Tom Jennings: Gardening in Cyberspace

Jennings (left) at ROFLcon 2, by Scott Beale / Laughing Squid
The FIDOnet logo ought to be attributed to (jm)
Tom Jennings turned down a lucrative gig or five, including a job in Cupertino, for freedom to make things the way he wants to. That includes FIDOnet, a file-transfer protocol for BBSes, and The Little Garden (TLG), the world's first Internet Service Provider (ISP) based on the "toasternet" model (private, Internet-connected networks built from bizarre mixtures of old hardware and software).

"[I]t's kind of fun to thumb your nose at the business creeps by doing their job better than they do.

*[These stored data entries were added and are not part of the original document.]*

O 10.688 9.992 11.487
O 4.139 7.027 11.573
Si 1.301 3.315 11.674
O 8.998 7.956 11.712
Si 7.108 11.481 11.702
O 9.04 3.177 11.768
Si 10.453 2.361 11.91
Si 4.962 8.398 11.911
Si 7.612 2.435 12.006
Si 7.654 7.077 11.965
Si 2.009 0.284 12.141
O 7.946 0.857 12.071
O 8.188 10.361 12.103
O 1.954 1.917 12.221
O 0.327 11.796 12.368
O 6.409 7.998 12.494
O 1.687 4.575 12.646
O 5.862 11.294 12.716
Si 1.17 6.125 12.756
O 3.967 9.256 12.848
Si 11.434 10.57 12.798
O 7.934 6.022 13.145
O 11.708 6.166 13.344
O 0.253 9.325 13.34
O 2.76 11.621 13.269
O 10.707 1.823 13.402
O 7.155 2.765 13.536
O 1.968 7.176 13.719
O 10.357 11.212 13.857
Si 3.36 10.269 13.956
Si 1.166 8.452 14.368
H 7.988 10.281 14.394
Si 5.956 11.226 14.361
Si 10.335 0.675 14.473
Si 8.266 6.388 14.713
O 9.693 7.174 14.723
Si 7.404 1.809 14.834
O 7.136 10.218 14.844
O 6.261 0.685 14.933
O 8.795 0.973 14.887
Si 11.195 6.596 14.858
O 2.278 9.499 14.887
O 4.568 10.671 14.937
H 7 8.207 15.178
O 7.107 7.27 15.394
O 0.132 7.783 15.414
O 8.543 5.042 15.559
O 11.288 0.8 15.754
H 7.883 4.368 15.791
H 0.935 2.709 15.863
O 11.277 5.339 15.864
H 10.41 4.932 16.018
O 7.25 2.817 16.104
Si 0 1.919 16.692
H 7.209 2.439 16.985
H 11.03 2.802 17.311
H 0.732 1.187 17.748

A slab (H14O60Si30), relaxed in r2SCAN+rVV10 with the first 34 atoms held:
104
Lattice="12.0481 0 0 -0.1842 12.0409 0 0 0 27.5" pbc="T T F"
H 6.495 8.504 6
H 1.397 2.37 6.221
H 5.891 4.253 6.189
H 11.44 11.547 6.235
O 0.269 11.591 6.618
O 0.771 2.226 6.933
O 8.161 3.645 7.092
H 10.633 4.226 7.212
Si 6.606 3.958 7.436
Si 6.571 8.685 7.449
Si 0.771 0.764 7.654
O 7.192 10.182 7.743
H 2.94 4.14 7.884
Si 9.444 3.98 8.027
O 5.941 2.668 8.148
O 7.549 7.546 8.092
O 5.076 8.57 8.086
O 2.237 0.405 8.21
O 6.488 5.182 8.481
O 9.145 0.083 8.704
O 11.695 0.874 8.784
O 9.067 5.368 8.81
O 3.884 10.753 8.875
O 9.703 2.679 8.951
Si 7.654 6.183 8.968
Si 7.948 10.878 9
Si 3.326 0.06 9.347
Si 10.2 1.178 9.301
Si 4.285 9.267 9.312
O 8.806 9.659 9.647
O 2.968 8.441 9.835
O 6.863 11.426 10.101
O 5.329 9.28 10.562
O 2.308 11.819 10.685
Si 3.02 4.286 9.326
O 3.017 5.883 9.457
O 4.471 1.164 9.66
Si 5.364 2.513 9.663
O 4.389 3.748 9.99
O 1.816 3.555 10.13
O 7.33 6.413 10.539
Si 2.854 7.017 10.562
O 6.538 2.625 10.786
O 10.359 1.1 10.902
Si 9.177 9.493 11.222
O 1.402 6.783 11.251
O 10.65 10.04 11.518
O 11.756 3.27 11.55
O 4.13 7.029 11.577
O 9.057 3.201 11.719
Si 1.325 3.287 11.654
O 9.021 7.969 11.688
Si 7.089 11.508 11.713
Si 10.46 2.379 11.899
Si 4.977 8.389 11.915
O 7.974 0.876 12.028
Si 7.632 2.452 11.968
Si 7.696 7.078 11.96
Si 1.992 0.263 12.139
O 8.127 10.348 12.106
O 1.965 1.897 12.222
O 0.306 11.798 12.363
O 6.416 7.948 12.5
O 1.759 4.557 12.597
Si 1.178 6.081 12.698
O 5.835 11.406 12.739
Si 11.398 10.598 12.833
O 4.018 9.237 12.896
O 8.06 6.05 13.148
O 11.711 6.028 13.285
O 2.711 11.561 13.259
O 10.674 1.872 13.407
O 0.183 9.327 13.386
O 7.162 2.823 13.473
O 1.914 7.141 13.703
O 10.363 11.263 13.908
Si 3.337 10.241 13.973
Si 1.091 8.407 14.363
Si 5.876 11.413 14.396
Si 10.291 0.732 14.483
Si 8.385 6.509 14.686
O 8.718 0.954 14.815
Si 7.405 1.94 14.835
H 7.652 8.726 14.773
O 6.181 0.881 14.947
Si 11.433 6.2 14.903
O 8.391 8.103 14.861
O 2.252 9.42 14.877
O 7.071 10.449 14.938
O 4.508 10.766 14.943
H 7.958 10.826 14.92
O 9.858 6.029 15.134
H 5.339 7.35 15.286
O 0.042 7.647 15.362
H 4.873 4.983 15.568
O 7.304 5.743 15.64
O 0.079 4.999 15.747
O 11.219 0.855 15.797
H 7.499 3.887 15.931
Si 5.729 6.111 16.003
O 7.481 2.931 16.092
H 0.955 5.15 16.105
H 11.248 1.699 16.252
H 5.609 6.31 17.463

I take my anarcho stuff very seriously that's why I don't compete. I just work around them. I do stuff that they're NOT going to do, and hopefully, I do it well. So far, this has proven to be a good thing."

The anarcho stuff included the '80s queer skatepunk zine Homocare, which Tom archived on his website, Sensitive Research (SR-IX), which he's still updating. There you can find more of Tom's code, comments on old tech, artwork, writing, and his AMC (American Motors) and Rambler page. If you want to read more about Tom, Jason Scott wrote a nice article on his weblog.

But other things referenced by Will Kreith in this article are gone: The Little Garden (both the ISP, and the Chinese restaurant in Palo Alto that the ISP was named for), and the reference to "the 'gold rush' of business on the Internet" in 1995 is humorous, in that it was years ahead of the Dot Com bubble (and burst).